Set yourself a monthly budget

Setting yourself a monthly budget is a great way to take control of your spending. It also gives you a chance to see where you can tighten your belt and make savings.

By making small changes to your monthly outgoings, you could use the money you save to help pay off your credit card debt.

Pay off the most expensive card first

If you have more than one credit card, concentrate on paying off the card that charges the highest amount of interest. Just remember to keep paying at least the minimum monthly payment on the other cards.

Pay by direct debit

By setting up a direct debit to pay your credit card, you won’t have to worry about missed or late payments. Just make sure there’s enough money in your account to cover the payment each month.

Our top tips for managing your credit cards

We’ve rounded up six ways to be smart and sensible when it comes to managing credit cards.

1. Beware low introductory rates

A card with 0% or a very low rate on new purchases, for example, can help spread repayments over a number of months. While this may seem like the answer to that pricey electronic gadget you were planning to buy, it only makes sense if you’re able to pay off the balance before the higher interest rate kicks in. Shopping around for a good credit card deal is never a bad thing; just remember to read the small print and always make sure you’ll be able to meet any repayments.

2. Avoid taking out cash on your credit card

Cash can still be convenient – and sometimes it might be the only way you can pay. But if you take out cash on your credit card, be aware that your provider is likely to charge you a high rate of interest on any withdrawals. Either put the purchase on your credit card – keeping in mind the importance of clearing any interest incurred on outstanding balances as soon as you can – or take out cash with your debit card.

3. Try to limit how many credit cards you get

While there can be benefits to taking out separate cards for different types of purchases, generally speaking, the more cards you have increases your exposure to fraud.
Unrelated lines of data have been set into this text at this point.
| Crystal | Symmetry | Case | Method | Work function [eV] | observed |
|---|---|---|---|---|---|
| Y₃Al₅Si | P6̄2m | (101̄0) facet | GGA-PBEsol | 4.3 | - |
| HfN | P6₃/mmc | (101̄1) facet | r²SCAN | 3.1 | HfN (Fm-3m): work function = 3.7 eV |
| Zr3Ag | Pm-3m | (310) surface | r²SCAN+rVV10 | 3.6 | - |
| Ti5Sn3 | P63/mcm | (0001) surface | r²SCAN | 3.6 | - |
| RhGa₃ | Cmcm | (111) facet | r²SCAN | 4.3 | - |
| ZrNb7 | P4/mmm | (110) surface | r²SCAN | 4.5 | - |
| NbW₃ | R3̄m | (011̄2) facet | r²SCAN | 3.8 | - |
| CdAl3Sb4 | I-42m | (101) surface | r²SCAN | 4.6 | - |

First-principles data

Q: What does r2SCAN give for tetragonal Sc2PdAl8 (P4/mmm, no. 123)?
A: The ρ × λ (worst axis) is 30.2 ×10⁻¹⁶ Ω m².

Q: What does r2SCAN give for hexagonal Yb5Pb3 (P6_3/mcm, no. 193)?
A: The ρ × λ (worst axis) is 51.5 ×10⁻¹⁶ Ω m² and the spin polarization of the current is 18 %.

Task: estimate the r2SCAN result for orthorhombic V6Cr5Ir (Immm, no. 71).
Answer: ρ × λ (worst axis) 13.5 ×10⁻¹⁶ Ω m² and spin polarization of the current -8 %

Task: estimate the r2SCAN result for orthorhombic Y4Ni3Ge12 (Pmm2, no. 25).
Answer: ρ × λ (worst axis) 143 ×10⁻¹⁶ Ω m²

First-principles data

Formula	Space group	Case	Theory	Remark	Surface energy σ [J/m2]
(110) tetragonal ordered In0.5Al0.5Sb surface	#122	6.7 Å film	revPBE+D3(BJ)	doubtful: it includes the strain energy of another functional's geometry	0.78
HSE06 hybrid DFT run on cubic Mg₆SnO₈ in Fm3̄m, Mg-site Cu, 1 out of 24 finished: unit-cell parameter a = 8.535 angstrom, average distance from the impurity site to the 6 nearest atoms = 2.142 angstrom, lattice volume change on a per-atom basis = 0.075 %
r2SCAN meta-GGA run on tetragonal HgSnAs₂ in I4̄2d, Sn-site Ge, 1 out of 8 finished: unit-cell parameter a = 6.139 angstrom, c-axis lattice parameter = 11.95 angstrom, average distance from the impurity site to the 4 nearest atoms = 2.476 angstrom, lattice volume change on a per-atom basis = -1.400 %
r2SCAN meta-GGA run on chalcopyrite CdSnP2 in I-42d, Te substituting for Cd, 1 in 8 finished: unit-cell parameter a = 5.960 angstrom, c-axis lattice parameter = 11.64 angstrom, average distance from the impurity site to the 4 nearest atoms = 2.928 angstrom, lattice volume change on a per-atom basis = 1.167 %
r2SCAN meta-GGA run on akimotoite (magnesium metasilicate) in R3̄, Si-site Re, 1 out of 8 finished: unit-cell parameter a = 4.802 angstrom, c-axis lattice parameter = 13.60 angstrom, average distance from the impurity site to the 6 nearest atoms = 1.998 angstrom, lattice volume change on a per-atom basis = 3.359 %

formula; case; functional; remark; decades of uptake selectivity, Ru(0001) over hydroxylated Si3N4, at 150 °C; decades of uptake selectivity, Ru(0001) over hydroxylated Si3N4, at 250 °C; decades of uptake selectivity, Ru(0001) over hydroxylated Si3N4, at 350 °C
pristine Ru(0001) compared to β-Si3N4(0001) bearing OH (6.0 nm⁻²) and NH (6.0 nm⁻²); initial uptake of bis(cyclopentadienyl)ruthenium with no inhibitor, precursor pressure at the surface 10 Pa; transition-state theory on r2SCAN+rVV10 (no better than guessing on published processes); "this method missed its lab check on sticking probabilities; first steps on ideal surfaces, not a film's selectivity; the slab has a lower form; this approach missed its lab check on selectivity; uptake on Ru(0001) may be too high"; 23.7; 18.9; 15.7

Also, each new credit card application you make leaves a trail on your credit report history, which can make it more difficult to take out other types of credit in the short term.

With more cards, you’ll be exposed to more lines of credit and the overall amount you could borrow will be higher, meaning a bank might be less inclined to want to extend this further. The knock-on effect means it could be tough when you’re looking to borrow for bigger things, such as taking out a mortgage.
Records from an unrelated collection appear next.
DFT results

We ran DFT-PBE on LaNi2Si2 [I4/mmm] and found that its calculated band gap is 0.0 eV. When ordered Na0.5Li0.5TaO3 [R3] is calculated with DFT-PBE, the calculated band gap is 3.4 eV.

First-principles data

MoWSe4, ultrathin sheet | rev-vdW-DF2 | formation enthalpy -0.52 eV per atom
MoReS3Te in P3m1 | DFT-LDA (remark: doubtful: it includes the strain energy of another functional's geometry) | formation enthalpy -0.52 eV per atom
Simulation summary

ScAcTeO₆ (#149) was studied in HISS, where its electron band mass equals 0.51 m₀.

In4GaPAs4 (Cm) was studied in DFT-r2SCAN, where its electron band mass equals 0.03 m₀.

GaIrTiCa (#216) was studied in DFT-r2SCAN (remark: doubtful), where its electron band mass equals 0.96 m₀.

A sheet of ordered HfS₁.₇₅Se₀.₂₅ (#8) (2 layers) was studied in HSE06+D3(BJ) (remark: doubtful), where its electron band mass equals 0.43 m₀.

SnCdAt₄ (#11) was studied in DFT (LDA), where its electron band mass equals 0.23 m₀.

Ti₄Mg₃CaO₁₂ (#6) was studied in DFT-PBEsol (remark: doubtful), where its electron band mass equals 1.09 m₀.

A sheet of Bi₂Sb₄S₃Te₆ (#8) (2 layers) was studied in rVV10, where its electron band mass equals 0.12 m₀.

Within rVV10, a sheet of SbTeCl (#156) (1 layer) is found to have an electron band mass of 0.15 m₀.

{"compound": "Mo₂CeNaO₈", "space_group": "I-4, No. 82", "method": "r2SCAN+U", "remark": "the magnetic order is undecided", "magnetization M [μB per atom]": 0.08}
{"compound": "AlBiTeO₆", "space_group": "P312, No. 149", "method": "HSE06 hybrid DFT", "magnetization M [μB per atom]": 0.00}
formula & symmetry & theory & calculated band gap [eV] \\
\hline
WCuIrRh & F222 & DFT-HSE06 & 0.00 \\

DFT results

r2SCAN meta-GGA run on Au₂Zn [#164] finished: shear modulus = 21 GPa, tensile modulus = 61 GPa
GGA-PBEsol run on Fe₂GaTe [#194] finished: incompressibility = 45 GPa
DD-r²SCANH with spin-orbit coupling run on Na₂Lu₄Si₉ON₁₆ [#8] finished: DD-r2SCANH minimum direct gap minus fundamental gap = 0.69 eV
r2SCAN meta-GGA run on K₃ScAs₂ [#72] finished: shear modulus = 11 GPa, tensile modulus = 27 GPa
Simulation summary

r2SCAN run on V₂O₂(CO₃) (#15) finished: heat of formation = -2.19 eV/atom
r²SCAN+D4 run on (C₄H₈S₂)(Br₂) (#2) finished: heat of formation = -0.13 eV/atom
r2SCAN run on Tm₄MgS₇ (#173) finished: heat of formation = -2.23 eV/atom
r2SCAN run on Li₈CeC (#12) finished: heat of formation = -0.02 eV/atom
r²SCAN+rVV10 run on Rb3(OH)3·2H2O (Pm) finished: heat of formation = -1.34 eV/atom
r²SCAN+U+rVV10 run on Li₂MnBr₄ (#141) finished: heat of formation = -1.52 eV/atom
HSE06 run on Ba2B2O3F4 (R32) finished: heat of formation = -3.31 eV/atom
r²SCAN+U run on MnTi₂Br₆ (#12) finished: heat of formation = -1.40 eV/atom
r²SCAN+U run on Sr₂FeRuO₆ (#2) finished: heat of formation = -2.29 eV/atom
r2SCAN run on SbBS₃ (#198) finished: heat of formation = -0.42 eV/atom
r2SCAN run on ThMn₂Be₂ (#139) finished: heat of formation = 0.04 eV/atom
r²SCAN+rVV10 run on RbMn2ScTe4 (Fmm2) finished: heat of formation = -0.84 eV/atom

4. Be smart when paying off credit card debt early

It might sound counter-intuitive, but you need to be careful not to pay your minimum fee too early – as you could risk being charged a late fee for doing so. Let’s say you get a credit card statement asking you to make a payment by 28 June and you pay off the minimum amount owed on 20 June. On the 27 June, you might decide to pay off a bit more than is owed, rather than worry about making a payment next month.

As you’ve made two payments before the due date, the credit card company sees that you overpaid in June but didn’t pay anything in July. This sort of well-meaning miscalculation will result in a late fee and could have an impact on your credit score. So make sure you’re clear on the exact payment dates of your credit card.
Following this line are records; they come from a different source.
Simulation summary

Formula; Symmetry; System; Theory; ΔHf [eV per atom]; lab value
AcRh2Ga2; P4/nmm; -; DFT-r2SCAN; -0.85; -
Ba₃ZrNb₂O₉; P3̄m1, no. 164; -; DFT-HSE06; -3.06; -
Ba17CdCr12S36; P1; -; DFT-r2SCAN; -1.73; -
LuSc₁₆In₁₅O₄₈; R3, no. 146; -; r²SCANh; -2.90; -
Bi₂In₂Te₅; P3̄m1, no. 164; -; r²SCAN+rVV10; -0.27; -
gadolinium hafnate; Fd3̄m, no. 227; -; r²SCAN+rVV10; -3.86; -
Co2CuGe2; Pnma; -; DFT-r2SCAN; 0.04; -
ZrPdGe; Pnma, no. 62; -; DFT-r2SCAN; -0.95; -
NaZn₁₂; I4/mmm, no. 139; -; DFT-r2SCAN; -0.03; -
SrCaZn; Pnma; -; DFT-r2SCAN; -0.15; -
LiBO2; I-42d; -; DFT-HSE06; -2.49; LiBO2 (P21/c): formation enthalpy = -1032.2 kJ/mol, or -2.6745 eV/atom (298.15 K)
CsAlSe2; C2/c; -; r²SCAN+rVV10; -1.39; -
Tl₈ZnSn₇P₈S₃₂; P1, no. 1; -; HSEsol; -0.45; -
Mg5Te4Se; P3m1; -; r²SCAN+rVV10; -1.10; -
Ta4N5; I4/m; -; DFT (LDA); -1.48; -
ErCo₂Si₂; I4/mmm, no. 139; -; DFT-r2SCAN; -0.78; -
Cu₂SnSeS₂; Imm2, no. 44; -; DFT-PBEsol; -0.33; -
barium zirconium borate; R3̄, no. 148; -; DFT-r2SCAN; -3.18; -
Sc₃InO₂; Pmmn, no. 59; -; r²SCAN+rVV10; -2.33; -
Sc₃₂N₃₁; Pm3̄m, no. 221; without spin polarization; DFT-r2SCAN; -2.15; -
PrCrTeO6; P-31c; -; r²SCAN+rVV10; -2.36; -
La₄Sb₂Te; I4̄2d, no. 122; -; r²SCAN+rVV10; -1.42; -
potassium hexacyanoplatinate(IV); P3̄1m, no. 162; -; r²SCAN+rVV10; 0.00; -
HfZr₂Fe₉; P3m1, no. 156; -; DFT-r2SCAN; -0.15; -
AgSn₁₁O₂₄; P2/m, no. 10; -; DFT-r2SCAN; -1.67; -
Sc₂Co₂Al; Immm, no. 71; -; DFT-r2SCAN; -0.37; -
Sc₁₆Cu₃₂Ga₁₅Si; Im3̄m, no. 229; -; DFT-r2SCAN; -0.40; -
Li3BiTe3; R-3; -; r²SCAN+rVV10; -0.78; -
lanthanum cobalt oxyphosphide; P4/nmm, no. 129; -; DFT-r2SCAN; -2.09; -
Zr₅Hg₃; P4/mmm, no. 123; -; DFT-r2SCAN; -0.21; -
Fe2Sn13; P-1; -; DFT-r2SCAN; 0.20; -
Y₁₆RuW₇O₄₈; P1, no. 1; -; DFT-r2SCAN; -3.21; -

First-principles data

| Compound | Symmetry | Case | Method | Remark | Result | experiment |
|---|---|---|---|---|---|---|
| cinnabar-phase cadmium telluride | - | - | DFT (PBEsol) | - | Debye characteristic temperature from elastic data 173.8 K | CdTe (F-43m): Debye temperature = 162 K |
| monoclinic Co2PtNiSi4 | Pm | - | GFN1-xTB (tight binding) | doubtful: it relaxed to a cell whose proportions differ from the given one's by over 8% | volume per atom 13.6 Å³/atom | - |
| orthorhombic zinc metasilicate | Ibam | - | rigid-ion Morse (force field) | - | ΔE relative to C2/m -172.9 meV atom⁻¹ | - |
| tetragonal AuCuFe2P2 | P-4m2 | - | DFT (PBE) | - | crystallographic density Dx 8.624 g/cc; average nearest-neighbor distance ⟨dNN⟩ 2.310 Å; unit-cell parameter a 3.374 Å; cell length c 7.341 Å; mean P-site bond distance (CN = 5) 2.436 Å | - |
| cubic NiCu2Ti | F-43m | constrained to the AgCu2Ti lattice | DFT (PBE) | - | average nearest-neighbor distance ⟨dNN⟩ 2.669 Å; mean Ni-site bond distance (CN = 8) 2.669 Å | - |
| orthorhombic Mn2Fe3Pt4Ni3 | Amm2 | - | MACE-MPA-0 (machine-learned potential) | without LO-TO splitting | highest Γ-point phonon frequency 228 1/cm | - |
| GeZrTi2O8 | Imm2 | on the lattice of HfZrTi2O8 | LAK | - | harmonic average of the effective mass of holes over crystal directions 2.194 mₑ | - |
| orthorhombic Co4Ni3Cu | Pmmm | - | EAM (force field) | - | lowest zone-center optical phonon frequency (negative if imaginary) 146.4 1/cm | - |
| AgI | F-43m | +1.5% biaxial strain in the (001) plane | GFN1-xTB (tight binding) | - | volume per atom 36.2 Å³/atom | unstrained AgI (F-43m): volume = 34.31 Å³/atom (diffraction) |
| fluorite-type copper dialuminide | - | - | PET-MAD-S 1.6 (machine-learned potential) | - | longitudinal sound speed in the polycrystalline material 6.774 km/s; isotropic aggregate VS 3.973 km/s; Debye characteristic temperature from elastic data 521.0 K | CuAl2 (I4/mcm): Debye temperature = 402 K (single crystal, from elastic constants, pulse-echo-overlap elastic constants at 4.2 K) |
| orthorhombic titanium monosilicide | Cmmm | +3% equibiaxial strain in (100) | DFT (PBEsol) | - | electronic density of states near the Fermi level (within about 0.2 eV) 0.600 states/eV per atom; mean in-plane stress (negative in compression) 5.376 GPa | - |
| CuAu-ordered copper indium diselenide | - | at p = 0.5 GPa | DFT (PBEsol) | doubtful | lowest zone-center optical phonon frequency (negative if imaginary) 35.57 1/cm | - |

According to r2SCAN+rVV10//rev-vdW-DF2, the reaction MoF5(g) + 5/8 Si2Cl6(g) + 15/8 H2(g) → Mo(s) + 5/4 SiF4(g) + 15/4 HCl(g) (remark: this method missed its lab check, putting depositions too far uphill) has a ΔE_rxn (electronic) of -2.99 eV, a ΔG_rxn (200 °C, each gas at 1 bar) of -3.78 eV, a ΔG_rxn (300 °C, each gas at 1 bar) of -3.94 eV and a ΔG_rxn (400 °C, each gas at 1 bar) of -4.10 eV. According to rev-vdW-DF2, Ir(CH2CHCH2)3(g) + 9 NH3(g) → Ir(s) + 9 HCN(g) + (33/2) H2(g) (remark: this method missed its lab check, putting depositions too far uphill) has a ΔE_rxn (electronic) of 18.14 eV, a ΔG_rxn (200 °C, each gas at 1 bar) of 4.64 eV, a ΔG_rxn (300 °C, each gas at 1 bar) of 2.60 eV and a ΔG_rxn (400 °C, each gas at 1 bar) of 0.52 eV.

Simulation summary

Compound	Space group	Theory	Result
CdCO3	R32	DFT-r2SCAN	calculated bandgap energy 3.31 eV
Li6PdI8	Fm-3m	DFT-r2SCAN	cell volume per atom 28.6 Å³ per atom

Task: estimate the r2SCAN with semicore states result for an O atom (bonded to 1 In, 1 Ga and 1 Zn at 1.83 to 2.14 Å) in low-density non-crystalline InGaZnO4 (mass density 4.75 g/cm³) (defect-free, melt-quenched sample 4) (remark: such values missed their lab check; a learned potential made the glass).
Answer: quadrupole coupling C_Q of ¹⁷O 5.04 MHz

r2SCAN meta-GGA gives Li4RaBi2 (R-3m) a r2SCAN band gap without spin-orbit coupling of 0.76 eV.

r2SCAN meta-GGA predicts that the barium indium oxide Ba3In2O6 (I4/mmm) has a r2SCAN band gap without spin-orbit coupling of 1.36 eV. In the lab, Ba3In2O6 (I4/mmm) shows a band gap of 2.8 eV (tetragonal, powder).

r2SCAN meta-GGA predicts that Cs2In2As2O7 (Imm2) has a r2SCAN band gap without spin-orbit coupling of 3.17 eV.

r2SCAN meta-GGA predicts that LiAg2PSe4 (I-4) has a r2SCAN band gap without spin-orbit coupling of 1.29 eV.

r2SCAN meta-GGA predicts that C14H9Cu2N5S2 (P-1) has a r2SCAN band gap without spin-orbit coupling of 1.23 eV.

r2SCAN meta-GGA predicts that vanadyl phosphate (P2_1/c) has a r2SCAN band gap without spin-orbit coupling of 1.99 eV.

r2SCAN meta-GGA predicts that C3H10HgI3N (P2_1/c) has a r2SCAN band gap without spin-orbit coupling of 2.54 eV.

r2SCAN meta-GGA gives Cs2TlCd2Br7 (I4/mmm) a r2SCAN band gap without spin-orbit coupling of 2.16 eV.

r2SCAN meta-GGA gives LiScGeS3 (P2_1/m) a r2SCAN band gap without spin-orbit coupling of 1.33 eV.

r2SCAN meta-GGA predicts that the barium silver antimonide BaAgSb (P-6m2) has a r2SCAN band gap without spin-orbit coupling of 0.13 eV.

r2SCAN meta-GGA predicts that BaAs2Te2Se6 (P-1) has a r2SCAN band gap without spin-orbit coupling of 0.71 eV.

r2SCAN meta-GGA gives the cesium potassium fluoride CsK2F3 (P-3m1) a r2SCAN band gap without spin-orbit coupling of 6.66 eV.

r2SCAN meta-GGA predicts that the barium lead telluride BaPb2Te3 (Immm) has a r2SCAN band gap without spin-orbit coupling of 1.61 eV.

r2SCAN meta-GGA gives the calcium tin iodide CaSnI (R-3m) a r2SCAN band gap without spin-orbit coupling of 0.78 eV.

r2SCAN meta-GGA gives langasite-type lanthanum gallogermanate a r2SCAN band gap without spin-orbit coupling of 4.14 eV.

r2SCAN meta-GGA predicts that Rb2PdI2Cl2 (Pmm2) has a r2SCAN band gap without spin-orbit coupling of 1.16 eV.

r2SCAN meta-GGA predicts that the barium calcium arsenide BaCa2As2 (P-3m1) has a r2SCAN band gap without spin-orbit coupling of 1.75 eV.

r2SCAN meta-GGA gives As2Se2S (C2/m) a r2SCAN band gap without spin-orbit coupling of 0.79 eV. Experimentally, As2Se2S (amorphous) has an optical gap of 1.94 eV.

r2SCAN meta-GGA gives the magnesium zinc molybdenum nitride Mg2ZnMoN4 (I-42m) a r2SCAN band gap without spin-orbit coupling of 1.96 eV.

r2SCAN meta-GGA predicts that Rh2(SO4)3 (R-3) has a r2SCAN band gap without spin-orbit coupling of 1.98 eV.

r2SCAN meta-GGA gives ordered Rb0.5Li0.5PbBr3 (R3) a r2SCAN band gap without spin-orbit coupling of 3.15 eV.

r2SCAN meta-GGA gives InGa2I3 (I4/mmm) a r2SCAN band gap without spin-orbit coupling of 1.16 eV.

r2SCAN meta-GGA predicts that the barium magnesium aluminum antimonide Ba2MgAl2Sb4 (C2/m) has a r2SCAN band gap without spin-orbit coupling of 0.12 eV.

r2SCAN meta-GGA gives the copper phosphide Cu2P7 (C2/m) a r2SCAN band gap without spin-orbit coupling of 0.80 eV.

5. Set yourself a percentage of your total credit limit

Banks advise on keeping a ‘credit utilisation ratio’ of under 30%. In plain English, this means that if your credit card has a limit of £10,000, then you should aim to keep your balance under £3,000. Sticking to this could help keep your credit score healthy.

6. Your balance and your credit limit are different things

It’s all too easy to view your credit limit as your remaining balance – in other words, you convince yourself that it’s the amount of money you have left to spend and forget that you’re really in debt. In the longer term this may be unsustainable, as you could spend many months (or even years) paying back what you’ve spent.

Struggling with your credit card repayments?

If you’re having difficulties paying back your credit card, speak to the card provider as they may be able to help. You can also get free, expert debt advice. Find a list of free debt advice services on the Money Advice Service website.